Trump brought up his role earlier this year in signing the National Defense Authorization Act for fiscal year 2018, the typical legislative vehicle for providing pay increases for the military.
"We just approved $700 billion for our military," Trump said. "So we’re going to be having the best equipment ever known. And next year, $716 billion. So I wanted to let you know. And, by the way — I know you don’t care about this — but that also includes raises for our military. First time in 10 years."
That’s flat wrong. In fact, the last time that service members didn’t receive an annual pay increase was in 1983.
And that was only because of a one-time technical quirk.
Trump was "totally incorrect," said Todd Harrison, director of defense budget analysis at the Center for Strategic and International Studies. "The military has gotten a pay raise each and every year."
The full historical rundown is available in Table 5-12 here. We summarized those figures in this chart:
The increase of 2.4 percent in 2018 represented the biggest bump since 2010. But there have been increases every year since then, ranging from 1 percent to 2.1 percent. For 2019, the White House is proposing a 2.6 percent increase; the bill to enact that pay raise is working its way through Congress.

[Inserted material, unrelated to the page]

Calculated properties

When monoclinic AgInSeTe in Cc is calculated with r2SCAN, the volume is 30.9 Å^3/atom. When Zn substituting for Ga (10-fold site) in ScFeGa3 in Pm-3m (1 in 18) is calculated with r2SCAN, the density of states within about 0.4 eV of the Fermi energy is 0.481 states/eV per atom, the spin polarization near the Fermi level is -27.12 %, the M_tot per cell is 10.76 μ_B and the maximum local spin moment is 2.120 μ_B. When a sheet of InTe in R-3m (2 layers) is calculated with HSE06+D3, the calculated direct band gap is 1.588 eV and the harmonic average of the effective mass of holes over crystal directions is 2.359 m_e. Experimentally, InTe (P63/mmc) has a band gap of 2.1 eV (film, 1 layer, scanning tunnelling spectroscopy). We ran HSE06 on a tetragonal Al₄HfTi₂(101) slab in I4/mmm (16.6 Å film) (remark: doubtful: it includes the strain energy of another functional's geometry) and found that its surface energy σ is 1.88 J m-2. When a neutral Ga vacancy in BaCa2Zn2Ga2 in R-3m (28-atom cell) is calculated with HSE12 (remark: doubtful: the average over energy may be far from the value at the Fermi level itself, and can even change the other way), the density of states within about 0.4 eV of the Fermi energy is 0.323 states/eV per atom. We ran r2SCAN on a neutral Cu vacancy (site 2 of 2) in Cu2CdIn2Se5 in P1 (30-atom cell) and found that its avg. 1NN radial relaxation around the defect (+ outward, − inward) is -0.045 angstrom and its largest displacement magnitude among host-lattice atoms is 0.082 angstrom. We ran HSE06 on a thortveitite-type manganese pyroarsenate(110) slab (15.7 Å film) (remark: not the ground state) and found that its EA is 3.74 eV. We ran TM on triclinic Al₃AsNP in P1 and found that its calculated E_gap (HOMO-LUMO) is 0.000 eV. When a trigonal BaCuO₆Te(112̄0) slab in P312 (7.7 Å film) is calculated with SevenNet-0 (machine-learned potential), the surface energy σ is 0.69 J m-2. When a hexagonal GaZr₂(101̄0) slab in P6₃/mmc (8.3 Å film) is calculated with r2SCAN+D3(BJ), the surface energy σ is 2.32 J m-2. We ran PBEsol on Sr2AgZn4Ga3 in C222 and found that its a-axis lattice constant is 6.176 angstrom, its cell length b is 6.179 angstrom and its c is 10.48 angstrom. We ran PBE0 on substitutional Cu on the Ag site (Cu_Ag) in monoclinic AgAuK₂O₄ in Pm (1 in 4) and found that its calculated max. energy gap near EF is 3.134 eV and its calculated E_gap (HOMO-LUMO) is 3.134 eV. We ran LDA on the (100) surface of LaAgCuGe2 in I-4m2 (4.3 Å film) and found that its density of states within about 0.2 eV of the Fermi energy is 0.509 states/eV per atom. We ran r2SCAN on substitutional Mn on the Sc site (Mn_Sc) (site 1 of 2) in orthorhombic O₅Sc₂Ti in Cmc2₁ (1 in 12) and found that its a-axis lattice constant is 3.836 angstrom, its cell length b is 10.06 angstrom, its c is 10.28 angstrom, its ⟨dNN⟩ (dopant site, 6-fold coordination) is 2.054 angstrom and its ΔV/V (per-atom volumes) is -0.662 %. We ran HSE06 on a (100) film of HfTaSi (about 11 Å thick (on the ordered crystal's own axes), with Mo for the outermost Ta) and found that its calculated band gap is 0.00 eV. We ran SevenNet-l3i5 (machine-learned potential) on a neutral vacant Se site (Va_Se) (site 1 of 2) in monoclinic Pb₃SSe₂ in P2₁/m (24-atom cell, from the pure elements) and found that its energy of formation is 1.92 eV.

So how about that missing increase in 1983? That was the year Congress began starting pay raises on Jan. 1 of the new year, rather than the first day of the government’s fiscal year in October. So service members received their pay at the start of the fiscal year a few months earlier, just not during the calendar year, Harrison said.
Beyond that, you have to go back to 1961 to find a calendar year without a military pay increase.
Trump said that recent legislation "includes raises for our military. First time in 10 years."
That’s wrong. Depending how you count it, the most recent year without a military pay raise was either 35 or 57 years ago — not 10. And the most recent pay raise wasn’t even the biggest in the past 10 years; it was exceeded by raises in 2008, 2009 and 2010, during the Bush and Obama administrations.
We rate the statement Pants on Fire.